Industrial Internet of Things (IIoT) connectivity will be dependent on the drive toward new network architectures and technologies that not only will seamlessly provide advanced capabilities but true device interoperability and security, as well. One networking technology that is developing industry support is time-sensitive networks (TSN).
TSN supporters are combining their efforts through IEEE 802 standards to reduce network latency and improve performance while maintaining interoperability and openness. But their end goal is networks built on time-sensitive capabilities that offer time synchronization, path redundancy for reliability, and assured bounded latency and bandwidth (Gb+).
The AVnu Alliance is a consortium of leading technology companies with a charter to assure an interoperable ecosystem for network applications that need precise timing and low latency.
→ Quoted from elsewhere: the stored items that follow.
Computed values

GGA-PBEsol run on EuHfS3(100) slab [Pnma], 14.1 Å thick film finished: work function = 4.3 eV
HSE run on La3FeC3 [Cmcm], (100) surface, 8.6 Å film (remark: doubtful: it includes the strain energy of another functional's geometry) finished: surface energy = 1.3 J/m²
GGA-PBEsol run on Ag2TeS2Se(010) slab [Cmc21], 4.2 Å thick film finished: ionization energy = 5.0 eV
GGA-PBEsol run on ZnCrAlS4 [Imma], point defect Si_Al, 1-in-4 replacement finished: substitution energy = 1.7 eV
BEEF-vdW run on MgTi4O8(001) slab [F-43m], 4.2 Å thick film finished: calculated band gap = 0.0 eV
r2SCAN+SOC run on HfZr3P4 [P3m1], neutral point defect V_P (site 3 of 4), 32-site supercell, all Δμ = 0 relative to the elemental phases (remark: doubtful: it includes the strain energy of another functional's geometry) finished: formation energy = 4.1 eV
HSE06+D3(BJ) run on InAt3 [C2/m], Mg substituting for In, 1 in 8 finished: substitution energy = -0.4 eV
GGA-PBEsol run on CrFe5Ni6 [C2/m], (100) surface, 6.1 Å film (remark: doubtful) finished: surface energy = 2.5 J/m²
r2SCAN+D4 run on NiAs-type aluminum monophosphide [P63/mmc], point defect Se_Al, 1-in-18 replacement finished: density of states within about 0.4 eV of the Fermi level = 0.087 states/eV per atom
HSE run on AgInHfS3(110) slab [Cmcm], 10.5 Å thick film finished: calculated band gap = 1.5 eV
r²SCAN run on Ga6SbAs5(10-10) slab [P31m], 12.1 Å thick film finished: electron affinity = 3.8 eV
HSE run on KAgZrF6 [P312], neutral point defect He_i, 27-site supercell, all Δμ = 0 relative to the elemental phases finished: formation energy = 0.1 eV
LDA run on Mg8LaAg4 [I4/mmm], Pb substituting for Ag, 6.25% Pb finished: density of states within about 0.4 eV of the Fermi level = 0.468 states/eV per atom
GAM run on Sc2Pd4ZnIn [R-3m] finished: density of states within about 0.4 eV of the Fermi level = 0.589 states/eV per atom
r²SCAN run on BeCd4S5 [I-4] finished: elastic constant C33 = 87.76 GPa, elastic constant C44 = 32.41 GPa, Poisson's ratio (Hill average) = 0.346, longitudinal speed of sound in a polycrystal = 4.648 km/s, transverse speed of sound in a polycrystal = 2.257 km/s, elastic Debye temperature = 266.6 K
HSE run on Cd2SeTe [Pmc21] finished: lattice constant a = 4.496 Å, lattice constant b = 7.771 Å, lattice constant c = 7.344 Å, density = 5.584 g/cm³, mean distance to the nearest neighbour = 2.710 Å, shortest distance between two atoms = 2.667 Å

In the IIoT, industrial automation functions such as motion control and process control will have lower latency requirements, but the challenge is how to use timing and scheduling on the network to make sure a wide range of applications will work reliably. Its objective is that TSN will become one of the enablers which will allow Internet of Things connectivity all the way down to end devices on the factory floor.
A Common Concept of Time
Todd Walter, chief marketing manager for National Instruments and AVnu Alliance Industrial Segment chair, offers an analogy to illustrate the group’s goals and approach. On Ethernet networks, we can think about functions such as quality of service as paying to get onto a toll road. On the toll road, you expect to get to your destination without getting snarled in traffic. But it doesn’t guarantee the time from door to door because there may be a number of other devices that are also on the tollway.
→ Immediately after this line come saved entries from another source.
According to r2SCAN meta-GGA, the (210) surface of L21 GaVFe2 has a work function of 4.24 eV.
At the r2SCAN+U level, the (01-15) surface of K2Cu3Ni2F15 (R-3m) shows a work function of 7.51 eV.
At the r2SCAN meta-GGA level, the (100) surface of cubic Y-Mn-Al compound YMnAl4 (#216) shows a work function of 4.15 eV.
At the r2SCAN meta-GGA level, the (10-10) surface of 413 MAX phase Ti4AlN3 shows a work function of 3.48 eV.
At the r2SCAN meta-GGA level, the (111) surface of tetragonal Fe-Ni compound FeNi3 (#139) shows a work function of 4.55 eV.
At the r2SCAN meta-GGA level, the (100) surface of tetragonal LaCo2Ir2B4 (lanthanum cobalt iridium boride) (#81) shows a work function of 2.79 eV.
According to DFT (PBEsol), the (103) surface of tetragonal Mg-V-Pd compound MgV2Pd2 (#139) has a work function of 4.06 eV.
At the r2SCAN meta-GGA level, the (102) surface of monoclinic NiTi6N7 (nickel titanium nitride) (#11) shows a work function of 3.41 eV.
At the r2SCAN meta-GGA level, the (113) surface of BaB6O (P4/mmm) shows a work function of 4.02 eV.
According to r2SCAN meta-GGA, the (101) surface of tetragonal Zr2SnO2 (zirconium tin oxide) (#139) has a work function of 3.58 eV.
According to r2SCAN meta-GGA, the (01-15) surface of HfCo3 (R-3m) has a work function of 4.10 eV.
According to r2SCAN meta-GGA, the (110) surface of tetragonal Ni-Cu-Al compound Ni3CuAl4 (#123) (ISPIN = 1) has a work function of 4.79 eV.
At the r2SCAN meta-GGA level, the (20-21) surface of hexagonal Co-Ru compound CoRu (#194) shows a work function of 4.65 eV.
According to r2SCAN meta-GGA, the (001) surface of YMn2Si2 (I4/mmm) has a work function of 2.88 eV.
According to r2SCAN meta-GGA, the (0001) surface of rhombohedral Pd-Ga-Al compound PdGaAl (#166) has a work function of 4.37 eV.
At the r2SCAN meta-GGA level, the (221) surface of L12 PtCo3 shows a work function of 4.76 eV.
According to r2SCAN meta-GGA, the (012) surface of orthorhombic W-Ni-Be compound WNiBe (#62) (ISPIN = 1) has a work function of 4.59 eV.
At the r2SCAN meta-GGA level, the (110) surface of cubic Sc-Pt-Zn compound ScPtZn2 (#225) shows a work function of 4.39 eV.
At the r2SCAN meta-GGA level, the (321) surface of tetragonal Fe-Ir compound Fe4Ir (#87) shows a work function of 4.19 eV.
According to r2SCAN meta-GGA, the (201) surface of tetragonal Co-Ni-Pt compound Co3NiPt4 (#123) has a work function of 5.05 eV.
At the r2SCAN meta-GGA level, the (211) surface of L12 ZrPt3 (Pm-3m) shows a work function of 4.74 eV.
According to r2SCAN meta-GGA, the (0001) surface of hexagonal NaHgP (sodium mercury phosphide) (#194) has a work function of 2.42 eV.
According to r2SCAN meta-GGA, the (112) surface of tetragonal NbV2Si (niobium vanadium silicide) (#131) has a work function of 3.79 eV.
At the DFT (PBEsol) level, the (310) surface of cubic V-Mo compound VMo (#221) shows a work function of 3.96 eV.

According to Walter, TSN provides not just access to an express lane. It also tightly coordinates the signals along the way with time. Not only is there the benefit of a priority through the network, TSN can guarantee end-to-end scheduling, so that every light turns green at the right time along the lane for a particular piece of communication.
TSN achieves this using two key technology pieces. The first key fundamental is a consistent concept of time, so that all of the network elements that send packets and receive packets, along with the switches, all share one concept of time. The elements basically have synchronized watches.
The second important piece is a schedule that can be set for all the elements, providing a mechanism for coordinating traffic and, for example, when a particular flow moves through the network. Because there is a common concept of time, all of the flow can be scheduled. These two primary elements assure higher reliability and configuration ability for the individual network pieces.
There are seven IEEE 802 working groups whose projects are timing and synchronization standards and forwarding and queuing tools for scheduling traffic and managing network configurations. Groups include QBV, which is focused on forward and queuing functions, and QCC, which offers a central configuration method and management.
Paul Didier, IoT solutions architect at Cisco, noted, “There are a number of other enhancements that may not be on the same level of maturity, but there is progress being made. If we look at the analogy of a car driving down the street and every light turning green as we get to it, we’re going to do frame preemption.” He explained further, “Imagine a long train or bus crossing in front of you as you get to a light. What we will be able to do is separate that train or bus, let an individual car drive through, and then reconnect the train or bus as it is moving along. To protect the stream in the network, there will be added capabilities, such as ingress policing.”
The effect of TSN on the Industrial Internet would be a move from traditional, localized control to an IoT model where there is secure and reliable connectivity, visibility from above, and no more hierarchical constraints.
(Source: AVnu Alliance)
Didier added that all of the standards and working groups have a goal to enhance standard Ethernet for industrial applications, and are taking good ideas from the existing industrial protocols.
Isolated Control Networks
Deterministic Ethernet for factory automation and control applications has been widely applied for many years, since the late 1980s. We‘ve had high-speed control over Ethernet for a long time. “But when you dissect those applications and look into the way systems have been implemented, they are typically deployed in isolation,” said Dan Sexton of GE Global Research Labs. “We have taken control networks and segmented them off from other networks in the plant, and mandated that only select traffic is going to run on that wire. The approach has been to engineer the traffic and manage the number of frames and when they occur and tightly lock down the network by limiting other types of traffic.”